Now Infinite Energy Resources LLC, a 3-year-old renewable-energy developer, is approaching potential equity partners about financing the $750 million, 300-megawatt Arabella wind (and possibly solar) farm near Santa Rosa, N.M.
"The growth in the wind-power business has been 45 percent, year over year," said Michael D. Moretz, Infinite Energy's chief operating officer. "It's just extraordinary growth. With T. Boone Pickens' new plan and the price of gas, it's only going to accelerate."
Pickens, a prominent voice in the oil industry, is using commercials and a recent Senate appearance to push his "Pickens Principles," which call for slashing Americans' dependence on foreign oil by a third in the next decade.
To do that, he recommends harnessing wind and solar power to produce 22 percent of the country's electrical needs, and using natural gas to fuel cars, trucks and other modes of transportation until the next generation of alternative fuels can be developed. "He's my new hero," Moretz said. "He's made the country more aware of possibilities and ways we can re-look at what we're doing today."
Moretz, a Great Falls resident, has a background in building, owning and operating businesses. He teamed up with Elsa Newland of Stafford, the company's president and a former consultant for the U.S. Department of Agriculture, to found Infinite Energy Resources in November 2005.
Newland, who grew up on a farm, said she kept hearing complaints from farmers that they weren't able to produce enough to hang on to land that had been in their families for generations. She thought help might lie in the increasing number of federal grant applications for renewable-energy development that came across her desk. "You can't live on farming alone anymore," Newland said. "You have to do other things."
Wind power's appeal for farmers is that the turbines needed for a project don't take up much room. That means a rancher can continue farming while collecting royalties or rent for the use of his land. In open, flat terrain, for example, a utility-scale wind plant requires about 60 acres per megawatt of installed capacity. But only 5 percent is actually occupied by turbines, access roads and other equipment, according to the company's Web site, infiniteenergyresources.com. A landowner can expect to earn about $3,000 a year per utility-scale wind turbine, or about $14,000 for a 250-acre farm with no more than 2 to 3 acres removed from production, the Web site said.
Infinite Energy also has an option to produce some of the power at its Arabella wind farm by harnessing the sun. That's the only way to make the project viable, Newland said, because the wind velocity there isn't always high enough to generate electricity.
"Our role is to develop the sites and get them ready for construction," Moretz said. "We do the permitting and wind regime [average annual wind speed] measurement. You have to put up meteorological towers to measure wind velocity over a period of time. It takes a substantial amount of wind [about 20 miles per hour] to move turbines."
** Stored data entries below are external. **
A fitted model's guesses:

orthorhombic La3TaO7(110)/trigonal SiO2(10-11) interface, coincidence cell 3 | ML-r2SCAN+rVV10 (remark: this method failed a lab check) | work of separation 2.60 J/m²
rhombohedral Bi(0001)/cubic YPt2(111) interface | ML-r2SCAN+rVV10 (remark: this method failed a lab check) | work of separation 1.78 J/m²
Pmn21 WTe2(001) on Fm-3m PtIn2(111), fit 2 | ML-r2SCAN+rVV10 (remark: this method failed a lab check) | work of separation 0.56 J/m²
cubic Cr(110)/cubic TaC(100) interface | ML-r2SCAN+rVV10 (remark: this method failed a lab check) | work of separation 3.35 J/m²
rhombohedral PdCoO2(0001)/cubic AcH2(110) interface | ML-r2SCAN+rVV10 (remark: this method failed a lab check) | work of separation 3.79 J/m²
orthorhombic PtSi(011)/hexagonal AlN(10-10) interface | ML-r2SCAN+rVV10 (remark: this method failed a lab check) | work of separation 2.34 J/m²
cubic Rh(110)/tetragonal Sr2ZnN2(110) interface | ML-r2SCAN+rVV10 (remark: this method failed a lab check) | work of separation 2.36 J/m²
hexagonal Re(0001)/orthorhombic Pd3Te2(021) interface | ML-r2SCAN+rVV10 (remark: this method failed a lab check) | work of separation 3.02 J/m²
Fd-3m LaPt2(110) on P21/m Pt6Si5(001) | ML-r2SCAN+rVV10 (remark: this method failed a lab check) | work of separation 3.45 J/m²
cubic LiGa(111)/cubic Fe(110) interface, coincidence cell 2 | ML-r2SCAN+rVV10 (remark: this method failed a lab check) | work of separation 2.28 J/m²
rhombohedral BiAlO3(11-20)/InSe(0001) (P-6m2) interface | ML-r2SCAN+rVV10 (remark: this method failed a lab check) | work of separation 0.26 J/m²
R-3m CuRhO2(10-14) on Ccce AuSn4(110) | ML-r2SCAN+rVV10 (remark: this method failed a lab check) | work of separation 1.87 J/m²
hexagonal Yb3Si5(10-10)/trigonal SrMg2Bi2(0001) interface | ML-r2SCAN+rVV10 (remark: this method failed a lab check) | work of separation 1.15 J/m²
P4/nmm PrOI(001) on P63/mmc Er(0001) | ML-r2SCAN+rVV10 (remark: this method failed a lab check) | work of separation 0.74 J/m²
orthorhombic K2Se3(010)/cubic BaSnO3(110) interface | ML-r2SCAN+rVV10 (remark: this method failed a lab check) | work of separation 0.79 J/m²
trigonal MgCl2(0001)/cubic LaSe(100) interface | ML-r2SCAN+rVV10 (remark: this method failed a lab check) | work of separation 0.34 J/m²
tetragonal BaSrTi2O6(110) [perovskite (100)]/hexagonal MoTe2(0001) interface | ML-r2SCAN+rVV10 (remark: this method failed a lab check) | work of separation 0.48 J/m²
cubic Au(111)/tetragonal Ba2SnO4(001) interface | ML-r2SCAN+rVV10 (remark: this method failed a lab check) | work of separation 0.71 J/m²
Cmcm FeAl6(111) on Pbca PdS2(001) | ML-r2SCAN+rVV10 (remark: this method failed a lab check) | work of separation 1.33 J/m²
Pnma CaH2(001) on P-3m1 TiS2(0001) | ML-r2SCAN+rVV10 (remark: this method failed a lab check) | work of separation 0.58 J/m²
cubic CdTe(110)/tetragonal Ag2BaGeS4(100) interface | ML-r2SCAN+rVV10 (remark: this method failed a lab check) | work of separation 0.45 J/m²
tetragonal InGaP2(100) [zincblende (110)]/cubic ZrRu(110) interface, coincidence cell 2 | ML-r2SCAN+rVV10 (remark: this method failed a lab check) | work of separation 2.88 J/m²
tetragonal VNi3(001)/cubic NiSi2(110) interface | ML-r2SCAN+rVV10 (remark: this method failed a lab check) | work of separation 4.48 J/m²
cubic ThP(100)/tetragonal Mo2N(001) interface | ML-r2SCAN+rVV10 (remark: this method failed a lab check) | work of separation 2.39 J/m²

Newland said she first started looking for sites in Maine, then Colorado and Kansas. She finally settled on New Mexico, which currently ranks 10th nationwide in wind-power production. Not only does the state have a number of potential sites for wind farms--Infinite Energy is looking at five others--but its governor, Bill Richardson, is a former U.S. secretary of energy and supports wind- and solar-energy projects, she said.
Infinite Energy Resources probably will spend another year and a half evaluating the Santa Rosa site, clearing environmental hurdles and obtaining permits, said Moretz. He hopes that by then it will have a third-party partner that will buy the turbines, do the construction and operate the wind farm. "It takes eight to 10 months to build it," he said. "In about 21/2 years, roughly, we'll be operating our first wind generation facility in New Mexico. The power will probably be sold to Arizona and California."